Vicky may or may not realize that dancing "The Ballet of The Red Shoes" is dancing her fate. In the end, life imitates art. Vicky is pulled violently in two direction- by her career and her love- and her salvation and escapism, her dancing, whirls her off a building and into a train zooming by. It is an eerily inevitable ending that puts The Red Shoes into the domain of classical tragedy. The movie’s plot becomes the realistic realization of the metaphorical fable it surrounds. Powell and Pressburger have expressed the glamour of the pain of art; in one scene, Vicky ascends a mystical, weed-infested staircase in Monte Carlo for a meeting with Lermontov like a princess in a long, draping dress, only to descend in the finale from the top of a theater in the costume of her character, and become her character. She resembles a doll with a blue ribbon in her hair, a creamy dress, and pale, Kabuki-like make-up, and when she dies, she asks Julian to take the red shoes off. The film is so imaginary that even death is made to symmetrically correlate with art and the romance of ballet. In its finale, The Red Shoes retains the gory, spooky Freudian-misogynist-mysticism that makes Andersen’s tales, especially "The Red Shoes," haunting.

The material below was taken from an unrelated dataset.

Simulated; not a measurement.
{"formula": "Bi2Te2Se", "space_group": "R-3m", "property": "point defect", "of": {"defect": "Te vacancy"}, "method": {"name": "DD-RSH-CAM supercell at one k-point, with the atoms held where r²SCAN+rVV10 left them after a search in PBEsol, and corrected for its size", "program": "VASP 6.6.1, with our DFT code for the band gap and the permittivities, and pydefect 0.10.1 for the correction", "known_error": "Seven anion vacancies' levels were 0.2 eV from measured ones on average."}, "notes": ["Charges from +2 to 0 were calculated, in a supercell of 50 atoms whose images lie 11.4 Å apart. There, at one mean-value k-point, away from Γ, VASP relaxed seven defect structures with PBEsol, and then, with r²SCAN+rVV10, the best at each charge that the defect held. A relaxation stops, often at its first step in the second functional, once it is predicted to gain under 4 meV more in the first or 8 meV in the second, and that gain is counted. One that runs out of steps may have up to 50 meV left. The size correction (after Kumagai and Oba) uses a static permittivity of 18 to 83 by axis.", "The remaining notes are on the crystal's structure and ground state.", "The ground state's two gaps alone don't show whether spin–orbit coupling has inverted the bands.", "Without spin–orbit coupling, the gap in r²SCAN+rVV10 of a compound of Pb, Bi or Po can be far wider than the real one, as it is in PbTe and Bi₂Te₃.", "With spin–orbit coupling a gap in r²SCAN+rVV10 is usually too narrow, unless the bands are inverted, so it needn't be nearer the real one than the gap without."], "caution": "Some of these results are doubtful; see the notes after them.", "structure": {"cell": {"a": 4.303, "c": 30.935}, "sites": [["Bi", "6c", 0, 0, 0.3931], ["Te", "6c", 0, 0, 0.2168], ["Se", "3a", 0, 0, 0]], "relaxed_in": "r²SCAN+rVV10", "starting_structure": "a calculated one from the Materials Project"}, "values": {"host_band_gap_eV": 0.58}, "ground_state": {"method": "r²SCAN+rVV10", "program": "our DFT code", "energy_above_hull_meV_per_atom": 0, "magnetic_order": "none"}, "notes_on_the_results": {"notes": ["VASP then ran DD-RSH-CAM on three of the defect's structures and on the perfect cell, with the atoms held. Those are the states that were stable in r²SCAN or might become so, and the hybrid hasn't tested any other charge. The valence-band top is the perfect cell's highest level, moved by r²SCAN's step from its k-point to the true top, and the gap of 0.6 eV is DD-RSH-CAM's by our DFT code. These values leave out spin–orbit coupling, which narrows the ground state's gap by 0.31 eV. DD-RSH-CAM's share of exact exchange falls from 100% at short range to 5% at long range, which is the inverse of the crystal's electronic permittivity, and is half way between at 0.4 Å.", "As the Fermi level rises through the gap, the defect's charge seems to go from +2 to +1, then 0. (+2/+1) isn't settled: at a charge of +1, not every starting structure settled in the search for a distortion that traps its electron. (+1/0) isn't settled: at a charge of +1, not every starting structure settled in the search for a distortion that traps its electron. It isn't known whether the defect can turn negative.", "Counting from the valence-band top, the study from r²SCAN+rVV10's energies, in HSE06's gap of 0.7 eV, has (+2/0) at 0.53 eV. That puts (+2/0) 0.18 eV below HSE06's conduction-band bottom.", "At a charge of +2, its 3 nearest Bi (at first 3.04 Å away) move about 0.25 Å outwards.", "These further numbers aren't settled. By DD-RSH-CAM's own states, at +2, +1 and 0, the metastable (+1/0) lies 0.14 eV below the conduction-band bottom, and (+2/+1) lies 0.18 eV inside the conduction band."]}, "run_times": {"this_property": ["Our DFT code, r²SCAN DFPT permittivity and Born charges with their ground state (5 atoms, 338 k-points, further k-points of its own for the field's response): 45 s on 16 vCPUs (AMD EPYC).", "Our DFT code, RPA@r²SCAN dielectric matrix at one q-point with its ground state (5 atoms, 4 k-points, 690 empty bands, 150 eV screening cutoff): 8 s on 16 vCPUs (AMD EPYC).", "Our DFT code, DD-RSH-CAM single point (5 atoms, 100 k-points): 11 min on 16 vCPUs (AMD EPYC).", "Our DFT code, DD-RSH-CAM's screened stand-in single point with band energies (5 atoms, 100 k-points, bands at 3 k-points): 10 min on 16 vCPUs (AMD EPYC).", "Our DFT code, r²SCAN single point, 2 runs (5 atoms): 3 s (64 k-points) and 4 s (338 k-points) on 4 vCPUs (AMD EPYC).", "Our DFT code, r²SCAN single point with band energies, 3 runs (5 atoms): from 6 s (147 k-points, bands at 3 k-points) to 7 s (147 k-points, bands at 88 k-points) on 4 vCPUs (AMD EPYC), summing to 19 s.", "Our DFT code, HSE06 single point with band energies (5 atoms, 100 k-points, bands at 4 k-points): 6.5 min on 16 vCPUs (AMD EPYC).", "Our DFT code, r²SCAN DFPT Γ-point phonons, permittivity and Born charges with their ground state (5 atoms, 338 k-points, further k-points of its own for the field's response): 79 s on 16 vCPUs (AMD EPYC).", "pydefect, finite-size charge corrections, 8 runs: 2 to 4 s each on 4 vCPUs, summing to 20 s.", "Its runs, timed or not, include those on the perfect crystal, and the semilocal search for the defect's structures."]}}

The Red Shoes is a tale of the religion of art. For Lermontov, the art of others is his power, and when that disintegrates, his self-admiration turns into selfish, brutish masochism. In one scene, Julian wakes up in the middle of the night after he has been fired, and starts to play the piano. Not one word is spoken, but he communicates with Vicky through his art. The popular art of movie tragedy is combined with the somewhat elite art of ballet here, and it’s a great mix. But in all this artsiness, The Red Shoes goes back to the original art of film- silence. Many of the techniques used here are from the silent era, like the manipulation of time. The Red Shoes becomes a blithe celebration of this religion, with the suave antagonism of Anton Walbrook and the red, bristly hair of Moira Shearer. At the Berlin Film Festival premiere, Michael Powell wrote a message to be read at the screening, saying "art is worth dying for." After seeing the utter beauty of this movie, I’d disagree. It is worth living for.